__Task to complete__
According to the document text on the prophecy of Hosea, what does the name "Hosea" mean?

I THE LIVING PARABLE OF HOSEA'S LIFE
The prophecy of Hosea opens in an unusual way. Many prophecies open with God instructing the prophet to prophesy, but Hosea begins with the Lord telling the prophet to get married. God begins His conversation with Hosea in verse 2, "The LORD said to Hosea: 'Go, take yourself a wife of harlotry and children of harlotry.'" I don't know about you, but if that was how God started a conversation with me, I'd probably want a second opinion. I'd be like, "Say what? You want me to do what? What will people think if I, Your prophet, the man of God, a man who declares Your word, what will people think if I come to church with the town prostitute and tell everyone I'm marrying her?"
If Hosea had asked that question I think God would have said, "That's exactly the point. If the people recoil at the prospect of the prophet of God entering into relationship with a harlot, then they really need to ask themselves how a holy God could love a rebellious, backsliding, sinful, idolatrous nation like them."
God was going to use Hosea's life as a living parable so the people could see just how much God loves His people. You'll notice that right after telling Hosea to marry the wife of harlotry, God goes on to make the connection between Hosea's wife and Israel. God says, "For the land [talking about Israel] has committed great harlotry by departing from the Lord."
Hosea (whose name means "salvation") was a prophet to the Northern Tribes, that is, to Israel. As you may remember when the ten Northern Tribes (known as Israel) split from the two Southern Tribes (Judah), Israel set up another place of worship in Samaria and instead of the Ark of the Covenant, they built a golden calf. They still claimed to worship Yahweh, but in their temple they had the golden statue of a calf, just as they had built in the wilderness after coming out of Egypt hundreds of years earlier.
They had been unfaithful to God over and over again, but God loved them anyway. They were forever engaging in the worship of the idols of the other nations around them, but God loved them. In fact, when God chose Abraham to be the patriarch of the nation, God called him out of a family that worshipped idols. God, by His grace, chose a man from whom a nation would be born, and from which a Savior would come, not just for Israel or Judah, but through Abraham all the nations of the earth would be blessed.

__Stored data__
Relaxed structures: Im-3m W(100) on I4/mmm OsAl2(001)

1 cell of W(100) on 1 of OsAl2(001), with [010] along [010]; the film is strained by −0.3% and −0.3% in the plane and +0.3% along its normal. The learned potential PET-MAD placed the film on the substrate, for up to three pairs of terminations. DFT then relaxed up to 6 Å on each side of the interface, with the rest of the substrate held and the rest of the film rigid, and the same atoms of each slab alone.

The interface (12 Al, 6 Os and 8 W atoms), relaxed in r2SCAN+rVV10:
26
Lattice="3.1491 0 0 0 3.1491 0 0 0 50.4" pbc="T T F"
Al 0.006 0.002 7.282
Os 1.58 1.575 8.597
Al 0.004 0.001 9.918
Al 1.576 1.575 11.397
Os 0 0 12.702
Al 1.575 1.575 14.039
Al 0 0 15.508
Os 1.575 1.575 16.845
Al 0 0 18.182
Al 1.575 1.575 19.65
Os 0 0 20.987
Al 1.575 1.575 22.324
Al 0 0 23.793
Os 1.575 1.575 25.13
Al 0 0 26.483
Al 1.575 1.575 27.958
Os 0.001 0.001 29.243
Al 1.576 1.576 30.672
W 0.001 0.002 32.292
W 1.576 1.576 33.767
W 0.001 0.002 35.389
W 1.575 1.576 36.943
W 0.001 0.002 38.545
W 1.576 1.576 40.093
W 0.003 0.002 41.745
W 1.582 1.576 43.148

The slab of I4/mmm OsAl2(001) alone (12 Al and 6 Os atoms), relaxed in r2SCAN+rVV10:
18
Lattice="3.1491 0 0 0 3.1491 0 0 0 38.4" pbc="T T F"
Al 0.006 0.002 7.567
Os 1.58 1.575 8.882
Al 0.004 0.001 10.203
Al 1.576 1.575 11.682
Os 0 0 12.987
Al 1.575 1.575 14.324
Al 0 0 15.792
Os 1.575 1.575 17.13
Al 0 0 18.466
Al 1.575 1.575 19.935
Os 0 0 21.272
Al 1.575 1.575 22.609
Al 0 0 24.077
Os 1.575 1.575 25.414
Al 0 0 26.753
Al 1.575 1.575 28.216
Os 0 0 29.525
Al 1.575 1.575 30.87

The strained slab of Im-3m W(100) alone (8 W atoms), relaxed in r2SCAN+rVV10:
8
Lattice="3.1491 0 0 0 3.1491 0 0 0 24" pbc="T T F"
W 3.148 0.004 6.628
W 1.573 1.579 8.027
W 3.148 0.005 9.641
W 1.573 1.579 11.207
W 3.147 0.005 12.801
W 1.573 1.579 14.349
W 0.001 0.005 16.001
W 1.579 1.579 17.404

__Final answer__
The name means "salvation."